At the same time, the survey conducted by National Chengchi University in Taiwan reports that 80 percent of the respondents prefer the “status quo”3 in relation with China; however, Taiwanese are not willing to pursue independence at all cost. When asked to choose either establishing formal independence or maintaining economic ties with China, 83 percent chose the latter. It is clear that although both parties articulated different futures for Taiwan, neither want an armed conflict. The commitment to a nonviolent solution forces both Taiwan and China to operate within a gray area of quasi-independence. It is not the U.S.’ job nor is it in the U.S.’ interests to define that gray area. U.S. military intervention could ignite a global conflict and push China to be more aggressive than it actually is.

The U.S. Role in the Cross-Strait Relation

Until now, the U.S.’ stance towards Taiwan is best described as a balance of optimism and realism. The United States accepted the One China policy but signed a treaty to defend against Chinese military aggression. Deputy Secretary of State Antony J. Blinken stated that Taiwan “showed the world what a mature, Chinese-speaking democracy looks likes.”4 The U.S. hopes that this beacon of democracy can influence China’s transformation. That is also the exact reason why China is fixed on reclaiming Taiwan – Taiwanese independence threatens the current regime. Despite the admiration, the U.S. is not committed to going to war with China over Taiwan, and for good reasons. Thus, the U.S. should not bolster Taiwan’s confidence by overpromising and underdelivering in the future.

....

Work to be completed:
According to the excerpt on Taiwan and China, what percentage of people chose maintaining economic ties with China when asked to pick between that and establishing formal independence?

The data:
....

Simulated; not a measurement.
{"reaction": "[Ta(O₂)₂(OH)₂(H₂O)]⁻ + H₂O₂ ⇌ [Ta(O₂)₃(H₂O)₂]⁻ + H₂O", "what": "Exchange of hydroxide, oxide or water for H₂O₂, to give Ta(V) with 3 × peroxide, at a net charge of −1", "ligand": {"name": "peroxide", "as_a_neutral_molecule": "H₂O₂", "SMILES_without_its_movable_protons,_and_with_its_donors_numbered": "[O-:1][O-:2]"}, "about": "An equilibrium in water at 25 °C and infinite dilution, of the sort that decides what wet etches, cleans and polishes dissolve and keep in solution. A complex here has one central atom, and is given in its lowest form found, with whatever number of bound waters that has. Ions and ligands are crossed to fill series, so many of these species would really precipitate, polymerise or react further, or form too slowly to be seen, and none of that is considered.", "series": ["Exchange of hydroxide, oxide or water for H₂O₂, to give M(V) with 3 × peroxide, at a net charge of −1", "Exchange of hydroxide, oxide or water for L, with a charge of 0, to give Ta(V) with 3 × L, at a net charge of −1", "Exchange of hydroxide, oxide or water for H₂O₂, to give Ta(V) with n × peroxide, at a net charge of −1", "Exchange of hydroxide, oxide or water for H₂O₂, to give Ta(V) with 3 × peroxide, at a net charge of q"], "method": {"solvent": "There are two models of the water, both inside a continuum. The fuller one gives each solute 12 explicit outer waters, beyond any that are bound to its centre. The other has no outer waters. The continuum has no hydrogen bonds, and hydrates small or highly charged ions too weakly, so without outer waters a reaction that neutralises charge is often too favourable by many powers of ten.", "structures": "The learned potential OrbMol-v2, with a cheap continuum and corrections from DFT, searched the number of bound waters, the donors, the protons' places, the shape and the conformation. The lowest forms were then relaxed in B3LYP-D4 by PySCF, in C-PCM water with SMD's radii, with def2-SVP on H to F, def2-TZVP on heavier atoms (less the main groups' f functions), and diffuse functions on N, chalcogens and halogens. They were ranked by their free energy in ωB97M-V, the main method, less 8 kJ/mol for each bound water, which is our estimate of its gain from outer waters. The lowest was given outer waters, as were any close second and any likely form with one or two more bound waters, which may last only among outer ones. The lowest of those was then taken, by that method and the potential's vibrations. It's used in every method. The model with no outer waters uses the form from which that cluster was begun, which needn't be its own lowest. Except under its clusters, a species is described below as it is with no outer waters.", "outer_waters": "The learned potential searched about 250 arrangements of the outer waters on that form, and B3LYP-D4 relaxed the whole of the likeliest cluster in which the solute keeps its protons and ligands. Its vibrations are from one-sided differences of DFT's forces, less the potential's estimate of their anharmonic error. A solute X has the chemical potential of X(H₂O)₁₂, less that of (H₂O)₁₂ at a twelfth of the liquid's concentration. One minimum so stands for the liquid's many arrangements. The solute's conformation isn't searched again among the waters, so it may keep an inner hydrogen bond that they would really open. A free ligand, or an ion with only water's ligands, has the mean of up to three independent searches. Any CCSD(T) value with outer waters is ωB97M-V's, plus what CCSD(T) changes in the reaction without them, in which each proton is for this counted as H₃O⁺ less H₂O. There is none if a species has another form among the waters.", "free_energies": "All methods share the terms for nuclear motion: a rigid rotor with B3LYP-D4's unscaled harmonic vibrations, from differences of its forces, with Grimme's free-rotor entropy for modes under about 100 cm⁻¹. Small imaginary wavenumbers, which waters' nearly free turns often give, count as real. The terms include the spin's multiplicity and the symmetry number, which for a complex and its clusters is that of its donors on the nearest ideal polyhedron, halved if it's chiral and its ligand isn't. A linear complex has the whole molecule's, if that is larger. Other forms, conformers and orbital degeneracy aren't counted. Solutes are at 1 mol/L, and water is the pure liquid.", "energies": "Final energies are single points by PySCF, in the def2-TZVPD basis with density fitting, in SMD's continuum of water at 25 °C, with SMD18's radii for Br and I and at least 2 Å for each metal. Elements past Kr have def2's scalar-relativistic core potentials, and there is no other relativity, no spin–orbit coupling and no counterpoise correction. The second continuum is C-PCM, with 1.2 times the van der Waals radii (1.32 Å for H, and at least 2.4 Å for metals) and no surface tensions. The values in a vacuum are on the same structures. There most ions with two or more negative charges don't bind their last electrons, which only the basis holds in. CCSD(T) is a composite estimate of its basis limit in a vacuum, with ωB97M-V's solvation energy added: Hartree–Fock in quadruple zeta, MP2's correlation extrapolated from triple and quadruple zeta (both by PySCF), and Psi4's DLPNO-CCSD(T) less its local MP2 in triple zeta, with its normal cut-offs, but for a tight one on pairs and looser ones on triples. The bases are jun-cc-pV(n+d)Z for H, B to F and Al to Cl, cc-pwCVnZ for the d block, and aug-cc-pwCVnZ less its highest diffuse shell for the heavier p block, with core potentials from Cu on. The d block's outer cores and the heavier p block's d shells are correlated, and other cores are frozen. On 14 small reactions of ours, the local approximation was 0.014 eV (0.6% of their mean size) from canonical CCSD(T) on average, and at most 0.04 eV (3%), and bound every complex a little too weakly.", "water": "With outer waters, a water molecule's chemical potential is the step from (H₂O)₁₂ to (H₂O)₁₃, by the means of about 16 searches of each. Without them, it's that of one molecule in the continuum, at 55.34 mol/L.", "properties": "Charges, spins and Wiberg's bond orders are of ωB97M-V's orbitals in SMD, in intrinsic atomic orbitals that are built on the free atoms' Hartree–Fock orbitals. The frontier levels are that calculation's too, where the lowest empty one is often a diffuse state, and the dipole is about the centre of mass.", "tests": "Of 210 species that were searched again with twice the starts, 7 came out over 14 kJ/mol lower with outer waters, which is 2.5 powers of ten in a constant, and 5 as much higher. The largest fall was 20 kJ/mol. Of 893 searches of outer waters on ions that had several, 4 ended over 25 kJ/mol above another. Such a stray is left out, but wouldn't be noticed in a complex with a ligand, which has only one. In 91 reactions with no outer waters, ωB97M-V/def2-QZVPPD was 3.0 kJ/mol from the main method on average (4.7% of their free energies' mean size). In 91 reactions with no outer waters, ωB97M-V by Psi4 was 0.9 kJ/mol from the main method on average (1.4% of their free energies' mean size).", "runs": "The runs below include those on rival forms, whose warnings needn't apply to the forms that are used."}, "results": [{"model": "with 12 outer waters", "equation": "[Ta(O₂)₂(OH)₂(H₂O)]⁻ + H₂O₂ ⇌ [Ta(O₂)₃(H₂O)₂]⁻ + H₂O", "known_error": "We found too few measured constants of this sort to check it. As a rough guide, this is the check of our binding constants. Against 287 binding constants that were measured, or follow from measured constants, ωB97M-V's values with 12 outer waters were 1.8 powers of ten off on average (52% of their mean size), with a mean error of +0.6.", "scatter": "Independent searches of one solute's outer waters scatter by about 6 kJ/mol, which here is a standard deviation of about 1.6 in the value.", "log₁₀ K of exchange": {"ωB97M-V": 3.2, "PBE0-D3(BJ)": 4.1, "r²SCAN-D4": 4.4, "CCSD(T)": 5.6}, "agreement": "The 4 methods agree in sign, and span 2.4, or 75% of ωB97M-V's value. They share the structures and the model of the water, whose errors aren't in that spread."}, {"model": "with no outer waters", "equation": "[Ta(O₂)₂(OH)₂(H₂O)]⁻ + H₂O₂ ⇌ [Ta(O₂)₃(H₂O)₂]⁻ + H₂O", "known_error": "We found too few measured constants of this sort to check it. As a rough guide, this is the check of our binding constants. Against 287 binding constants that were measured, or follow from measured constants, ωB97M-V's values with no outer waters were 8.1 powers of ten off on average (232% of their mean size), with a mean error of +8.0.", "log₁₀ K of exchange": {"ωB97M-V": -1.2, "PBE0-D3(BJ)": -1.7, "r²SCAN-D4": -0.2, "LC-ωPBE-D3(BJ)": -2.1, "CCSD(T)": 1.2}, "agreement": "The 5 methods differ in sign, and span 3.3, or 275% of ωB97M-V's value. They share the structures and the model of the water, whose errors aren't in that spread.", "in_another_continuum": {"ωB97M-V in C-PCM": -3.3}}], "free_energy's_parts_kJ_per_mol": {"ωB97M-V energy in a vacuum": 83.6, "ωB97M-V SMD solvation": -95.0, "B3LYP-D4 nuclear motion, with spin and symmetry": 18.5, "total with no outer waters": 7.0, "ωB97M-V change to the model with outer waters": -25.2, "total with 12 outer waters": -18.2}, "species": [{"species": "[Ta(O₂)₂(OH)₂(H₂O)]⁻", "spin": "singlet", "coordination_number": 7, "shape": "distorted pentagonal bipyramidal", "opposite_each_other": ["H₂O and OH", "O of O₂ and O of O₂"], "bonds_to_the_centre": [{"donor": "O of O₂", "B3LYP-D4_lengths_Å": [1.994, 2.0, 2.012, 2.015], "ωB97M-V_bond_orders": [0.69, 0.68, 0.65, 0.65]}, 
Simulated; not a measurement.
{"material": "amorphous SiO₂/largely crystalline HfO₂ with an oxide layer of 75% Pr and 25% P", "family": "dipole layers between amorphous silica and largely crystalline hafnia", "design": {"dopant": "Pr", "codopant": "P", "share": 25}, "added_cations_1e14_per_cm2": {"P": 1.81, "Pr": 5.44}, "method": "Learned potentials made this structure. NEP89 quenched the two films, and PET-MAD relaxed them, and then, with every mass set to 25 u, melted the middle of the stack at 5000 K, held it at 3200 K for 4.5 ps, cooled it to 1400 K in 9 ps and then to 100 K, and relaxed it. r²SCAN in our DFT code at 500 eV (PAW, Γ point, dipole correction) then relaxed it for up to 12 steps, towards 0.12 eV/Å. Atoms tagged 0 stayed where the potentials put them, and those tagged 2 moved as one body. The undoped stacks' and crystalline oxides' values were calculated beforehand in our DFT code, with the same PAW files. A threshold shift is the vacuum step of a blank, which is the same stack with a layer of HfO₂, less this stack's. The learned potential is poor for open 4f shells, so it melted La in place of Pr, and only the DFT relaxation tells the two apart. There Pr is trivalent, with its 4f electrons held in the core, so their levels are left out of the gap. In trials with P alone, no chain of bonds joined the silica to the hafnia in 3 of 16 cells. The shift of such a cell is that of two separate faces with the oxide between them, and not of a bonded gate stack.", "check_against_measurements": "This method missed its check: for six elements, differences between mean shifts were 0.32 V off, where 0.25 was allowed and predicting no change gives 0.44. That supports a large change's direction, and not its size. The other quantities are unchecked. No measured shift was compared for P. No measured shift was compared for Pr.", "limits": "There is no silicon channel, gate metal or fixed charge, and the layer was put at the interface by hand. The potentials have no explicit long-range electrostatics. PET-MAD's energies favour large dipoles more than r²SCAN's do, so it probably exaggerates differences between layers. The slab's free faces can set its gap. The melt's height is fixed by an assumed volume for each oxide, which the added thickness mostly repeats.", "note": "This is one small glass. Its step scatters from glass to glass by 0.6 to 1.2 V, depending on the layer, so only the mean of many is a prediction. A state's shares are as our DFT code divides it among the atoms, and another division would give other shares.", "caution": "Some of these results are doubtful; see the notes after them.", "zero_of_the_shifts": "The blank only adds HfO₂ to HfO₂, which should shift nothing, yet its vacuum step lies 0.26 ± 0.05 V from that of the stack with no layer, for an unknown cause. So the zero of these shifts is unsure by about that much, and those from the blank were mostly more negative than the measured ones.", "threshold_shift_of_all_cells_V": {"mean": -0.484, "standard_error": 0.085, "cells": 127, "mean_from_the_stack_with_no_layer": -0.223}, "r2SCAN": {"vacuum_step_hafnia_less_silica_eV": -0.651, "slab_gap_eV": 3.852, "highest_filled_state_shares": {"O": 0.95, "Si": 0.0, "Hf": 0.05, "Pr": 0.0, "P": 0.0}, "lowest_empty_state_shares": {"O": 0.47, "Si": 0.0, "Hf": 0.53, "Pr": 0.0, "P": 0.0}, "threshold_shift_V": -0.976, "largest_force_left_eV_per_angstrom": 0.072, "dopants": {"P": {"effective_coordination_number": 3.94, "oxygen_bond_angstrom": 1.537, "share_of_its_oxygens_on_Si": 0.12, "share_of_its_oxygens_on_Hf": 0.62}, "Pr": {"effective_coordination_number": 5.32, "oxygen_bond_angstrom": 2.406, "share_of_its_oxygens_on_Si": 0.41, "share_of_its_oxygens_on_Hf": 0.52}}, "Si_O_Si_bridges": 43, "oxygens_on_one_Si": 10, "O_O_bonds": 0}, "structure_from_the_learned_potentials": {"cell_angstrom": [10.5, 10.5, 30.0], "elements": "O O O Si O Si Si Si O O O O O O Si O Si Si O O O O O O Si O Si O O Si Si Si O Si O O O Si Si O O O O O O O O Si O O O Si O Si O O O O O O Si O Si O Si O Si O Si O Si O O O O O O O Hf O O O O O O Hf Hf Hf O Hf O Hf O O Hf O O O O O O O O O O Hf O O Hf O O O O Hf O Hf Hf O O O O Hf O Hf O O Hf O O O Hf Hf O O Hf Hf Hf Hf O Hf Hf O O Hf O O O O Pr O Pr Pr O Pr O O O O O Pr P O O Pr O P", "tags": "1010001111111110011110001100010101011111001110111010111000000010011100001121121121221222111112221212112112221122111122222121122111112122222122211111111111111111111111", "positions_angstrom": [[6.62, 7.794, 11.468], [4.009, 0.845, 5.892], [0.899, 8.376, 10.435], [4.506, 9.771, 6.007], [3.148, 3.468, 6.359], [2.521, 4.906, 6.956], [3.701, 5.037, 9.913], [8.289, 3.087, 9.045], [7.418, 10.327, 11.548], [1.01, 4.008, 12.841], [5.812, 1.707, 10.563], [8.223, 0.489, 14.349], [3.428, 3.013, 12.897], [7.224, 8.663, 15.134], [5.922, 0.223, 11.115], [4.399, 2.02, 8.252], [7.486, 9.611, 6.198], [5.43, 2.642, 9.298], [2.401, 8.921, 12.641], [2.479, 0.19, 11.114], [8.853, 8.562, 10.16], [7.993, 0.663, 6.057], [10.472, 0.589, 6.442], [8.596, 8.468, 5.784], [7.967, 8.798, 11.508], [7.085, 5.536, 10.449], [9.773, 7.464, 6.34], [3.448, 8.718, 5.296], [9.188, 4.302, 8.469], [3.297, 10.339, 12.5], [3.411, 1.947, 6.955], [10.052, 4.47, 13.332], [0.634, 7.739, 5.45], [2.578, 4.35, 12.495], [2.069, 1.305, 7.613], [0.105, 10.317, 12.231], [6.77, 4.278, 12.824], [8.479, 9.377, 14.388], [3.509, 2.187, 14.314], [6.758, 3.106, 8.506], [2.666, 6.396, 6.248], [0.243, 10.16, 8.837], [2.478, 4.63, 10.877], [4.795, 3.886, 10.036], [4.89, 10.39, 12.332], [9.349, 5.873, 6.267], [5.547, 9.78, 9.892], [1.283, 9.57, 11.49], [3.159, 5.575, 13.322], [8.902, 1.745, 8.335], [2.883, 0.693, 13.827], [9.834, 4.478, 6.981], [4.469, 6.256, 10.71], [7.743, 4.514, 11.573], [8.252, 3.228, 10.663], [1.863, 9.152, 7.136], [10.144, 7.732, 7.917], [6.03, 9.548, 5.426], [9.42, 3.087, 6.176], [0.948, 4.583, 7.13], [9.185, 1.55, 6.735], [3.348, 5.159, 8.313], [5.988, 6.725, 10.373], [7.209, 9.273, 7.761], [2.166, 7.961, 6.022], [9.374, 3.161, 13.966], [10.245, 8.663, 9.285], [9.144, 5.163, 12.187], [1.078, 0.036, 7.497], [4.611, 9.432, 7.605], [5.838, 8.989, 8.559], [5.655, 7.423, 8.948], [0.275, 0.733, 21.122], [10.417, 1.902, 16.535], [1.676, 4.262, 24.652], [5.663, 5.237, 16.04], [3.202, 3.221, 20.566], [4.114, 0.752, 24.702], [1.149, 9.547, 20.211], [2.588, 0.648, 20.268], [1.711, 2.515, 22.695], [5.129, 4.732, 20.935], [1.674, 0.762, 24.648], [6.927, 7.756, 24.653], [0.287, 10.303, 18.523], [5.552, 4.256, 23.179], [0.304, 4.258, 23.176], [8.22, 6.005, 24.276], [0.865, 4.267, 21.104], [4.735, 2.883, 19.297], [6.003, 9.374, 18.843], [1.31, 2.338, 20.334], [8.191, 0.563, 20.047], [4.117, 4.254, 24.703], [5.552, 0.754, 23.18], [9.365, 0.757, 24.704], [4.336, 7.857, 14.719], [1.713, 9.506, 22.694], [5.692, 7.754, 21.088], [9.368, 4.256, 24.702], [1.766, 8.48, 16.504], [8.132, 7.576, 20.188], [9.684, 2.509, 22.886], [4.567, 1.145, 18.327], [9.466, 7.037, 16.444], [8.218, 9.504, 24.278], [9.688, 9.51, 22.889], [4.435, 2.504, 22.889], [7.156, 9.379, 20.492], [1.936, 5.56, 16.741], [6.962, 6.007, 22.693], [9.686, 6.007, 22.883], [2.374, 6.011, 19.637], [9.199, 1.218, 17.996], [0.395, 7.899, 21.128], [8.162, 2.58, 20.733], [8.217, 2.506, 24.279], [4.437, 9.503, 22.886], [6.963, 9.501, 22.695], [6.927, 4.258, 24.649], [1.676, 7.755, 24.646], [2.416, 7.152, 17.932], [1.713, 6.003, 22.69], [2.991, 5.111, 21.145], [8.552, 9.87, 17.361], [4.437, 6.004, 22.886], [0.301, 0.76, 23.179], [5.545, 0.403, 21.043], [2.307, 2.722, 15.287], [6.626, 2.802, 19.637], [4.276, 10.199, 19.669], [1.252, 3.602, 16.774], [9.368, 7.755, 24.699], [0.481, 7.65, 18.574], [0.304, 7.756, 23.174], [5.555, 7.754, 23.179], [2.968, 6.004, 24.275], [2.967, 2.506, 24.277], [4.117, 7.754, 24.703], [6.732, 6.073, 20.483], [2.968, 9.503, 24.277], [6.96, 2.505, 22.696], [6.924, 0.755, 24.649], [10.311, 8.839, 17.081], [8.042, 5.357, 15.244], [1.791, 2.899, 18.448], [2.88, 8.741, 19.345], [8.235, 4.66, 20.733], [0.105, 1.126, 14.206], [8.581, 8.503, 12.964], [7.123, 3.035, 14.94], [2.241, 7.283, 14.504], [10.013, 9.301, 15.023], [10.116, 6.056, 19.998], [4.421, 6.808, 17.578], [4.472, 4.302, 17.964], [9.763, 2.616, 19.483], [7.523, 1.811, 16.997], [10.401, 5.585, 14.564], [6.038, 6.77, 14.15], [9.395, 5.661, 15.839], [9.86, 4.594, 16.84], [4.974, 2.007, 14.928], [6.34, 10.344, 16.688], [6.464, 5.728, 18.455], [5.28, 5.543, 17.477]]}, "structure_after_r2SCAN": {"cell_angstrom": [10.5, 10.5, 30.0], "elements": "O O O Si O Si Si Si O O O O O O Si O Si Si O O O O O O Si O Si O O Si Si Si O Si O O O Si Si O O O O O O O O Si O O O Si O Si O O O O O O Si O Si O Si O Si O Si O Si O O O O O O O Hf O O O O O O Hf Hf Hf O Hf O Hf O O Hf O O O O O O O O O O Hf O O Hf O O O O Hf O Hf Hf O O O O Hf O Hf O O Hf O O O Hf Hf O O Hf Hf Hf Hf O Hf Hf O O Hf O O O O Pr O Pr Pr O Pr O O O O O Pr P O O Pr O P", "tags": "1010001111111110011110001100010101011111001110111010111000000010011100001121121121221222111112221212112112221122111122222121122111112122222122211111111111111111111111", "positions_angstrom": [[6.638, 7.768, 11.452], [4.009, 0.845, 5.892], [0.969, 8.285, 10.324], [4.506, 9.771, 6.007], [3.148, 3.468, 6.359], [2.521, 4.906, 6.956], [3.71, 4.997, 9.897], [8.283, 3.086, 9.027], [7.454, 10.305, 11.476], [0.887, 3.532, 12.595], [5.848, 1.705, 10.539], [8.223, 0.514, 14.163], [3.474, 2.927, 12.734], [7.346, 8.688, 15.092], [5.95, 0.219, 11.089], [4.399, 2.02, 8.252], [7.486, 9.611, 6.198], [5.454, 2.637, 9.275], [2.428, 8.846, 12.556], [2.566, 0.076, 10.991], [8.878, 8.52, 10.131], [7.993, 0.663, 6.057], [10.472, 0.589, 6.442], [8.596, 8.468, 5.784], [7.988, 8.776, 11.462], [7.128, 5.571, 10.339], [9.773, 7.464, 6.34], [3.448, 8.718, 5.296], [9.188, 4.302, 8.469], [3.334, 10.254, 12.41], [3.411, 1.947, 6.955], [10.036, 4.261, 13.149], [0.634, 7.739, 5.45], [2.425, 4.114, 12.329], [2.069, 1.305, 7.613], [0.135, 10.241, 12.022], [6.797, 4.514, 12.753], [8.541, 9.437, 14.297], [3.546, 2.1, 14.157], [6.768, 3.084, 8.45], [2.666, 6.396, 6.248], [0.243, 10.16, 8.837], [2.446, 4.452, 10.726], [4.871, 3.913, 9.999], [4.93, 10.383, 12.307], [9.349, 5.873, 6.267], [5.536, 9.778, 9.882], [1.351, 9.483, 11.373], [2.663, 5.409, 13.171], [8.902, 1.745, 8.335], [2.848, 0.636, 13.692], [9.834, 4.478, 6.981], [4.456, 6.225, 10.709], [7.78, 4.589, 11.491], [8.22, 3.239, 10.642], [1.863, 9.152, 7.136], [10.144, 7.732, 7.917], [6.03, 9.548, 5.426], [9.42, 3.087, 6.176], [0.948, 4.583, 7.13], [9.185, 1.55, 6.735], [3.348, 5.159, 8.313], [5.974, 6.709, 10.359], [7.209, 9.273, 7.761], [2.166, 7.961, 6.022], [9.156, 3.018, 13.624], [10.264, 8.648, 9.269], [9.234, 5.178, 12.075], [1.078, 0.036, 7.497], [4.611, 9.432, 7.605], [5.838, 8.989, 8.559], [5.655, 7.423, 8.948], [0.157, 0.462, 20.859], [10.412, 2.023, 16.18], [1.516, 3.983, 24.377], [5.642, 5.128, 15.71], [3.066, 2.994, 20.337], [3.954, 0.474, 24.427], [1.049, 9.306, 19.984], [2.488, 0.433, 20.028], [1.551, 2.236, 22.421], [4.943, 4.542, 20.565], [1.514, 0.483, 24.374], [6.767, 7.477, 24.378], [0.366, 10.282, 18.246], [5.392, 3.977, 22.904], [0.144, 3.98, 22.902], [8.06, 5.726, 24.002], [0.717, 4.02, 20.83], [4.553, 2.766, 18.99], [5.915, 9.201, 18.563], [1.193, 2.083, 20.081], [8.033, 0.315, 19.969], [3.957, 3.976, 24.428], [5.392, 0.475, 22.905], [9.205, 0.479, 24.43], [4.598, 7.796, 14.35], [1.553, 9.228, 22.42], [5.571, 7.49, 20.821], [9.208, 3.978, 24.428], [1.861, 8.438, 16.373], [8.01, 7.308, 19.898], [9.523, 2.231, 22.612], [4.457, 0.994, 18.044], [9.688, 7.03, 15.944], [8.058, 9.226, 24.003], [9.528, 9.231, 22.614], [4.275, 2.226, 22.614], [7.024, 9.109, 20.249], [1.999, 5.531, 16.448], [6.802, 5.728, 22.419], [9.526, 5.728, 22.608], [2.169, 5.752, 19.347], [9.295, 1.222, 17.622], [0.268, 7.63, 20.864], [7.975, 2.299, 20.481], [8.057, 2.228, 24.005], [4.277, 9.225, 22.612], [6.803, 9.222, 22.421], [6.767, 3.98, 24.375], [1.516, 7.477, 24.371], [2.376, 7.03, 17.77], [1.553, 5.725, 22.416], [2.818, 4.885, 20.87], [8.61, 9.868, 17.145], [4.277, 5.726, 22.612], [0.141, 0.481, 22.904], [5.391, 0.117, 20.798], [2.388, 2.693, 15.117], [6.411, 2.549, 19.422], [4.171, 10.034, 19.382], [1.332, 3.595, 16.557], [9.208, 7.476, 24.424], [0.398, 7.578, 18.34], [0.144, 7.477, 22.9], [5.395, 7.475, 22.905], [2.808, 5.725, 24.0], [2.807, 2.227, 24.003], [3.957, 7.475, 24.428], [6.621, 5.813, 20.196], [2.808, 9.224, 24.002], [6.8, 2.226, 22.422], [6.764, 0.476, 24.375], [10.394, 8.824, 16.851], [8.143, 5.195, 15.278], [1.747, 2.772, 18.212], [2.829, 8.5, 19.221], [8.105, 4.419, 20.428], [0.098, 1.166, 13.896], [8.591, 8.462, 12.92], [7.085, 3.002, 14.788], [2.518, 7.228, 14.421], [10.102, 9.443, 14.843], [9.991, 5.81, 19.68], [4.361, 6.671, 17.264], [4.377, 4.151, 17.581], [9.642, 2.385, 19.259], [7.545, 1.822, 16.794], [10.504, 5.125, 14.51], [6.458, 6.766, 14.06], [9.535, 5.55, 15.739], [9.985, 4.724, 16.957], [5.01, 1.875, 14.75], [6.36, 10.33, 16.567], [6.377, 5.535, 18.142], [5.211, 5.398, 17.148]]}, "notes_on_the_results": {"known_limit": "Where our DFT code holds a lanthanide's 4f shell in the core, it uses pslibrary's PAW files with an added f projector. That projector was set by agreement with VASP, so a repeat in VASP isn't wholly independent. "}, "run_times": ["melt and quench of 2 cells with the learned potential PET-MAD, 64 runs (166 atoms): 2,110 to 5,185 s each on 4 vCPUs (AMD EPYC, Intel Xeon).", "r²SCAN relaxation in our DFT code, 127 runs (166 atoms): 153 to 1,042 s each on 16 vCPUs (AMD EPYC, Intel Xeon).", "HSE06 single point in our DFT code, 4 runs (166 atoms): 473 to 722 s each on 16 vCPUs (AMD EPYC)."]}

....

Written response:
83 percent